**About this exercise:**
Using the text on known DR and cfgadm bugs, give short answers to the following, please.
(a) Which driver does the problem with unconfiguring permanent memory lie with?
(b) Which BugID is given for "System Panic During ddi_attach sequence"?
(c) With which signal has the cfgadm hang not been observed?

Description: A cfgadm(1M) unconfigure operation on permanent memory executed on a system with a glm driver that is active might hang. The problem is specific to DR operations involving permanent memory, which require that the system be quiesced by means of suspend/resume. The problem lies with the glm driver. This bug affects domains running both Solaris 8 and Solaris 9 operating environments.

Workaround: Do not unconfigure permanent memory in the system if the glm driver is active.

System Panic During ddi_attach sequence (BugID 4797110)

Description: Unconfiguring a hsPCI or hsPCI+ I/O board while a PCI option card is being configured into it causes a system panic. For example, the panic would occur if the following commands were executed simultaneously. In this example, pcisch18:e03b1slot2 is one of the four PCI slots on IO3:

Workaround: Do not execute a PCI hotplug operation while a hsPCI or hsPCI+ I/O board is being unconfigured.

Panic: mp_cpu_quiesce: cpu_thread != cpu_idle_thread (BugID 4873353)

Description: Under certain error conditions, using DR to unconfigure a processor can leave that processor in the powered-off state. If psradm(1M) is then used to transition the processor to the off-line state, a system panic may result. Factors contributing to the problem are that Solaris does not expect processors to be in the powered-off state long-term, and psradm(1M) does not allow transitioning of processors to the powered-off state.

Workaround: Do not use psradm(1M) to offline a processor that is in the powered-off state.

cfgadm_sbd Plugin Signal Handling Is Broken (BugID 4498600)

Description: Sending a catchable signal, such as SIGINT sent by CTRL-C, to one or more cfgadm instances can cause those instances to hang. The problem is more likely to occur when multiple cfgadm processes are running, and can affect cfgadm instances on system boards, processors, I/O boards, and PCI slot attachment points. The problem has not been observed with a SIGKILL, and does not affect cfgadm status commands.

Workaround: None. To avoid this bug, do not send a catchable signal to a cfgadm process invoked to change the state of a component; for example, one executed with its -c or -x option.

**Recorded data:**
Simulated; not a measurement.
{"formula": "Ba5In4Te4S7", "space_group": "Imm2", "property": "relaxed structure and ground state", "method": {"name": "BEEF-vdW", "program": "VASP 6.6.1", "in_general": "The crystal is relaxed with density functional theory in VASP, a plane-wave PAW code, using BEEF-vdW, a nonlocal van der Waals functional that was trained on molecules, solids and surfaces, with spin. DFT starts from a learned potential's guess (PET-MAD or PET-OMat) where that lies near the starting structure, and from the starting structure too where the guess goes far. A few collinear magnetic orders are tried wherever a moment survives, and the relaxation keeps the starting symmetry unless such an order lowers it. All this is at 0 K, for perfectly ordered crystals, without zero-point energy, spin–orbit coupling or a Hubbard U. VASP gives the energies, forces and stresses, and our own optimiser moves the atoms and the cell, with the stress corrected for the finite cutoff.", "caveats": ["Spin–orbit coupling, which is left out, may narrow this gap. In our tests on 257 tellurides, pooled over methods from PBE and r²SCAN to hybrids and G₀W₀, it took 0.2 eV off the gap in the median, and up to 0.6."]}, "structure": {"cell": {"a": 4.449, "b": 40.026, "c": 7.508}, "sites": [["Ba", "2a", 0, 0, 0], ["Ba", "4d", 0, 0.1134, 0.1495], ["Ba", "4d", 0, 0.1831, 0.649], ["In", "4d", 0, 0.3021, 0.6255], ["In", "4d", 0, 0.4466, 0.0067], ["Te", "4d", 0, 0.0887, 0.6477], ["Te", "4d", 0, 0.2402, 0.0522], ["S", "2b", 0, 0.5, 0.1833], ["S", "4d", 0, 0.3413, 0.8792], ["S", "4d", 0, 0.3478, 0.3975], ["S", "4d", 0, 0.4477, 0.6734]], "relaxed_in": "BEEF-vdW", "starting_structure": "a measured one from the Crystallography Open Database", "before_relaxation": {"space_group": "Imm2", "cell": {"a": 4.376, "b": 39.11, "c": 7.345}, "sites": [["Ba", "2a", 0, 0, 0], ["Ba", "4d", 0, 0.1141, 0.1521], ["Ba", "4d", 0, 0.1851, 0.652], ["In", "4d", 0, 0.3017, 0.6329], ["In", "4d", 0, 0.4457, 0.0138], ["Te", "4d", 0, 0.0891, 0.6554], ["Te", "4d", 0, 0.2405, 0.0737], ["S", "2b", 0, 0.5, 0.1836], ["S", "4d", 0, 0.3414, 0.8857], ["S", "4d", 0, 0.3464, 0.3995], ["S", "4d", 0, 0.4477, 0.6741]]}}, "values": {"volume_Å3_per_atom": 33.42, "density_g_per_cm3": 4.67, "formation_energy_eV_per_atom": -1.368, "band_gap_eV": 1.23, "least_direct_gap_eV": 1.23, "magnetic_order": "none"}, "measured": ["Measured at an unlisted temperature: a = 4.376 Å, b = 39.110 Å and c = 7.345 Å (Tan et al., Dalton Transactions, 2015; COD 7034476). The relaxed volume is 6.4% larger. In the measured cell, the relaxed fractional coordinates put every atom within 0.12 Å of its measured place."], "notes_on_the_results": {"notes": ["Relaxed Ba₅In₄Te₄S₇: space group Imm2, 20 atoms in the primitive cell, 33.42 Å³ per atom, 4.67 g/cm³", "Neighbours: Ba1 has 6 S (2 at 3.26 and 4 at 3.32 Å), 2 Te at 4.43 Å and 2 Ba at 4.45 Å. Ba2 has 6 S (4 at 3.31 and 2 at 3.35 Å) and 2 Te at 3.87 and 3.89 Å. Ba3 has 4 S at 3.16 Å and 4 Te (1 at 3.78, 1 at 3.79 and 2 at 3.86 Å). In1 has 2 S at 2.47 and 2.50 Å (94° apart) and 2 Te at 2.85 Å [InS₂Te₂, with angles of 94, 103, 108 and 122°]. In2 has 2 S at 2.50 and 2.52 Å (121° apart) and 2 Te at 2.84 Å [InS₂Te₂ tetrahedron, angles 103 to 121°]. Te1 has 2 In at 2.84 Å (103° apart) and 4 Ba (3 at 3.78 to 3.89 and 1 at 4.43 Å). Te2 has 2 In at 2.85 Å (103° apart) and 3 Ba (1 at 3.79 and 2 at 3.86 Å). S1 has 2 In at 2.52 Å (116° apart) and 2 Ba at 3.26 Å. S2, S3 and S4 have 1 In at 2.47 to 2.50 Å and 4 Ba at 3.16 to 3.35 Å.", "Formation energy: −1.368 eV per atom, from bcc Ba (space group Im-3m), tetragonal In (space group I4/mmm), trigonal Te (space group P3_121) and orthorhombic S₈ (space group Fddd).", "Magnetism: no moments survive from a start with parallel spins.", "Band gap (BEEF-vdW): 1.23 eV, direct, at Γ. The valence bands are as high at the zone-boundary point k = (0, 1, 0), to within 0.01 eV. Spin–orbit coupling, which is left out, may narrow this gap. In our tests on 257 tellurides, pooled over methods from PBE and r²SCAN to hybrids and G₀W₀, it took 0.2 eV off the gap in the median, and up to 0.6. Here k is in the reciprocal axes of the conventional cell."]}, "run_times": {"this_calculation": ["VASP, BEEF-vdW single point, 2 runs (20 atoms): 2.5 min (15 k-points, spin-polarised, light settings) and 3.0 min (48 k-points) on 32 vCPUs (AMD EPYC).", "The learned potential PET-OMat, finite-difference Hessian to precondition DFT's relaxation (20 atoms): 8 s on 4 vCPUs (AMD EPYC).", "VASP, BEEF-vdW relaxation (20 atoms, 15 k-points, 4 steps): 7.9 min on 32 vCPUs (AMD EPYC).", "VASP, BEEF-vdW single point with band energies (20 atoms, 15 k-points, bands at 46 k-points): 5.3 min on 32 vCPUs (AMD EPYC).", "Together these used 9.9 vCPU-hours."]}}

**Task output:**
(a) The glm driver.
(b) 4797110.
(c) SIGKILL.